I have mentioned the book Seeing Yourself as Others Do to a number of people over the last several weeks. We have been talking a lot about soft skills over the past couple of months at our ArcReady program and I have mentioned it each time I have presented the session. I also attended a professional development training session last week where skills like listening, negotiation, body language and strategic thinking came up quite a bit. I have mentioned it enough that I thought that I would go ahead and write up a proper review of it.

Disclaimer

Before I jump into the review, I have to disclose that I know the two authors of this book personally. Carol Keers was my coach a few years ago and I also got to know Tom Mungavan while I was going through the coaching experience with Carol; they both work for Change Masters. I also got an advanced copy of the book to review, and as part of the review I gave them a quote to include in the book. While I consider them my friends, I have tried to not let that affect this review. The fantastic experience that I had with Carol as my coach probably did have an impact on the review. 🙂

Quick Review

There a probably 1000+ books that cover soft skills from a variety of perspectives and I am sure that many of them are quite good. Seeing Yourself As Others Do has a few advantages that make it a great book to read if you are interested in exploring soft skills. The book is very easy to read, written in conversational that that is easy to consume and uses “real world” stories as examples to communicate the techniques presented. It is so easy to read that if you take it along on a business trip, you will probably have it finished by the time you get back. One of the best things about the book is that within a couple of chapters, you will already be able to start applying the techniques that are presented to you. Finally you will learn about yourself, not some program or theories that the author is presenting.

The Decade Shift

One of my favorite parts of the book and the coaching that I got from Carol years ago is the concept of the decade shift. To summarize the concept: As you move from decade to decade (from your 20s to your 30s to your 40s – not from the 1980s to the 1990s) the expectations of you and how people expect you to behave changes. Your job or your role may not change as your age does, but how other people treat you will change and you will need to evolve your behavior in accordance with the change in your age. At first glance it may seem “unfair” for the expectations to change, but that is human nature. If you get nothing else out of this book, this section will give you wonderful insight. One of the reasons this book has been on my mind is that I re-read it over the past couple of weeks just as I turned 40, I figure that would be a good time for a refresher course on the decade shift.

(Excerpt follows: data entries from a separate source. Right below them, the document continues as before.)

{"formula": "orthorhombic Ge2LiN4Y", "sg": "No. 60", "xc": "ML-r2SCAN meta-GGA", "heat of formation [eV atom⁻¹]": -0.8}
{"formula": "SrZnPtSn2", "sg": "P4/nmm", "xc": "ML-r2SCAN meta-GGA", "heat of formation [eV atom⁻¹]": -0.7}
{"formula": "hexagonal AsSSn2Te", "sg": "No. 191", "xc": "ML-r2SCAN meta-GGA", "heat of formation [eV atom⁻¹]": -0.2}
{"formula": "monoclinic Au6Cd2KS4Si3", "sg": "No. 6", "xc": "ML-r2SCAN meta-GGA", "heat of formation [eV atom⁻¹]": -0.4}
A fitted model's guesses

Calculations on Na5Al2 in R-3m with ML-r²SCAN yield a lowest plasmon of 8.6 eV.

Calculations on MgGa2TiAs4 in I-42m with ML-r²SCAN+rVV10 and r²SCAN yield an electron polaron mass of 0.379 m_e.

Estimates, from a fitted model

# ML-estimated band gap [electron-volts]; ML-estimated bulk modulus [GPa]
AsPbSe3 1.19, 34.6
CI2BrCl 2.63, 9.5
Nd1.5Pr0.5O3 (space group P-3m1) 4.36, 135
cubic GaN0.9999C0.0001 (space group F-43m, #216) 3.26, 202
monoclinic Li2Ru0.95Pt0.05O3 (lithium ruthenium platinum oxide) (space group P21/m, #11) 0.20, 103
BaCuSeN 0.88, 53
Y0.85Nd0.15O1.4H0.2 4.83, 135
orthorhombic DyMnTlSe3 (dysprosium manganese thallium selenide) (space group Cmcm, #63) 1.53, 38.7
Co2O3 (cobalt oxide) 1.51, 236
Sr3Bi1.06P0.097O0.05N0.873 0.87, 48.0
Ba2V1.92P0.08ZnO8 3.43, 73
Al0.07Ga0.93P 2.27, 86
Tb3B2P5S20 2.97, 34.2
Li6Sb3Tl2 0.57, 29.1
CdGaPS (space group R3m) 2.30, 75
PbTe0.45Se0.35S0.184O0.016 0.34, 45.4
Ce0.96Ho0.04O2 (cerium holmium oxide) 3.21, 206
K3Nd0.99Ce0.01P2O8 7.34, 57
NaYbNb4O12 3.43, 169
EuAg2SnSe4 (europium silver tin selenide) 1.53, 38.5
Sn2.91Pb0.09N4 (tin lead nitride) 1.70, 167
CeCu2SiS4 2.18, 76
Zn2TaC0.12N2.88 2.54, 144
RbCeSiS4 2.87, 30.3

Properties predicted by machine learning for known or invented materials (not simulated directly).

1. Pa2CuBAu2S4O2 (Pm, monoclinic): ML-r2SCAN meta-GGA shear modulus G 22.8 GPa
2. Mn3Ni (Pm-3m, cubic): ML-r2SCAN meta-GGA unscreened plasma frequency 4.36 eV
Surrogate-model predictions for known or invented materials.

ML-r²SCAN gives Zr4CuInC2 (space group P-6m2) an estimated VBM–CBM gap of 0.00 eV.
ML-r²SCAN+rVV10 predicts that monoclinic K3La2ScSe6 (space group C2/m, #12) has an estimated VBM–CBM gap of 2.28 eV.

Ti2OF8 (space group P1) by ML-r2SCAN+U+rVV10 and HSE06 -> largest longitudinal d 9.3 pC/N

Machine-learning estimates for possibly hypothetical materials

Formula; Symmetry; Theory; Result
SrMgZr₄Al₂; R3̄m, no. 166; ML-r2SCAN meta-GGA; absorption of a small sphere in water (700 to 1350 nm) 4.69 μm²/μm³
HfSnPt₄Zn₂; P4/mmm, no. 123; ML-r2SCAN meta-GGA; cohesive energy 5.12 eV/atom
Pu2Th2Sc3Se4; I-42d; ML-r2SCAN+rVV10; density 8.71 g/cm³
NbNi₉In₂; P4/mmm, no. 123; ML-r2SCAN meta-GGA; colour CIELAB (L*) 83.7
SrNi₉Mg₂; P4/mmm, no. 123; ML-r2SCAN meta-GGA; states at the Fermi level 0.75 per eV per atom
TaZn6As8Pd8Ru3; C2/m; ML-r2SCAN meta-GGA; states at Fermi level 0.312 per eV per atom
Li3SbO4; Pmn21; ML-r2SCAN, of the electrons alone, at long wavelengths; refractive index 1.72
Zn₄Ge; R3̄m, no. 166; ML-r2SCAN meta-GGA; absorption of a small sphere in water (400 to 700 nm) 5.23 μm²/μm³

K6Mo2O9 (P-3m1) | ML-r2SCAN+rVV10, averaged at 300 K | average hole effective mass 18.2 mₑ
LiNO2·H2O (P2_1/c) | ML-r2SCAN+rVV10 | hole effective mass 12.5 mₑ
Approximate values from a learned model for real and hypothetical materials.

Y$_3$Ni$_8$In (space group R3m, rhombohedral), (11$\bar{2}$3) facet / ML-DFT (r2SCAN) / WF 3.6 eV
NaFeNb$_2$O$_6$ (space group P4$_2$/nmc, tetragonal), (210) facet / ML-DFT (r2SCAN) / WF 3.6 eV
Li$_4$Ta$_3$PO$_{12}$ (space group R3, rhombohedral), O-site vacancy (V$_{O}$) / ML-DD-RSH-CAM (remark: further charges may be stable) / charge-state transition level (+/0) referenced to the VBM 5.6 eV
amorphous SiO2/HfO2 with an oxide layer of 75% Ag and 25% Cs / ML-DFT (r2SCAN) (remark: a learned potential made the glass; this method failed a lab check; the HfO2 is largely crystalline) / threshold voltage shift ΔV$_{th}$ -1.35 V
β-Ga$_{1.25}$Al$_{0.75}$O$_3$/β-Al$_{0.25}$In$_{0.25}$Ga$_{1.5}$O$_3$ heterostructure (substrate: β-AlGaO$_3$(010)) / an ML model of a dielectric-dependent hybrid + SOC (remark: this method failed a lab check) / E$_c$(β-Al$_{0.25}$In$_{0.25}$Ga$_{1.5}$O$_3$) - E$_c$(β-Al$_{0.75}$Ga$_{1.25}$O$_3$) -0.9 eV
Mg$_3$InPt (space group Cmmm, orthorhombic) / ML-DFT (r2SCAN) / plasma energy 5.5 eV
Sr$_2$AuMg (space group Amm2, orthorhombic) / ML-r2SCAN+rVV10 / ΔH$_f$ -0.4 eV/atom
amorphous Y50Hf33Co17 oxide / ML-r2SCAN+rVV10 (remark: a learned potential made the glass) / formation energy -3.6 eV/atom
Au (space group Fm$\bar{3}$m, cubic), dilute Cu impurity / ML-DFT (r2SCAN) / enthalpy of solution from the pure element 0.0 eV
Hf4Sc3In3N5 (space group Cm), (010) surface / ML-DFT (r2SCAN) / surface energy 1.5 J m-2
BiV$_3$O$_9$ (space group P2$_1$/m, monoclinic) / ML-hybrid DFT (HSE06) / predicted energy gap 3.4 eV
BaTaF₇ (space group Pa-3), K_Ba / ML-r2SCAN with HSE06 band edges (remark: further charges may be stable) / charge-state transition level (+/0) referenced to the VBM 1.1 eV
ordered In$_{0.75}$Ga$_{0.25}$Te$_{0.25}$Se$_{0.75}$ (space group R3m, rhombohedral), (0001) facet / ML-DFT (r2SCAN) / surface energy 0.0 J m-2
La4YTi4N10 (space group C2/m), (10-1) surface / an ML model of the study of adsorption in HSE06 (starting from r2SCAN's structures) / HSE06 adsorption energy of CO -1.4 eV
Ba$_5$ZrP$_4$F$_2$ (space group Amm2, orthorhombic) / ML-DFT (r2SCAN) / ΔH$_f$ -2.0 eV/atom
YZnSbS (space group R$\bar{3}$m, rhombohedral) / ML-r2SCAN+rVV10 / K$_0$ 59 GPa
P4/nmm SrTiN2(001) on I4/mmm KrF2(101) / ML-r2SCAN+rVV10 with HSE06 band edges / E$_v$(SrTiN$_2$) - E$_v$(KrF$_2$) 2.9 eV
InAl4Sb5 (space group Imm2), (011) surface, from the bulk band edges / ML-r2SCAN+rVV10 / VBM depth below vacuum 4.9 eV
Hf$_5$Sn$_3$/AlGaN$_2$(10$\bar{1}$0) contact / ML-r2SCAN with HSE06 band edges (remark: this method failed a lab check) / electron Schottky barrier 1.4 eV
ordered KCd$_{1.5}$Hg$_{4.5}$TeSe$_6$ (space group Fdd2, orthorhombic) / ML-r2SCAN+rVV10 / Tr(κ$_L$)/3 of the isotopically pure material at 300 K (BTE, r2SCAN functional) 0.24 W/mK
FrRbAlGaSe4O12 (space group P-1) / ML-DFT (r2SCAN) / m$_e$* 2.5 m_0
Cd(0001)/ML HfSe$_2$ junction / ML-r2SCAN+rVV10 / work of separation without relaxation 0.5 J m-2
La21O24N5 (space group P312) / ML-r2SCAN, quasi-harmonic to first order / r²SCAN orientation-averaged coefficient of linear thermal expansion at 300 K 8 ×10⁻⁶ K⁻¹
InAgSe2 (space group P63/mmc) / ML-DFT (r2SCAN) / ΔH$_f$ -0.4 eV/atom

The importance of soft skills to an architect or developer

As I mentioned, we have been talking about soft skills in the latest ArcReady programs. The “dirty secret” of the ArcReady content is that 95% of the content was not targeted at architects in particular. Virtually all of the conversation would apply equally well to any technical audience and most of it would apply to any profession, even outside of technology altogether. We gave the content an architecture slant simply by sighting examples from our own experience as software architects. Since the content is really job agnostic, you might be asking yourself “Why did Microsoft devote an entire series of their architecture program to soft skills”. The answer to this question is two-fold, first Soft Skills are just as important as technology skills to architects and developers. Secondly most architects and developers could use some improvement in their soft skills and will make great leaps in their career by making a small investment in soft skills.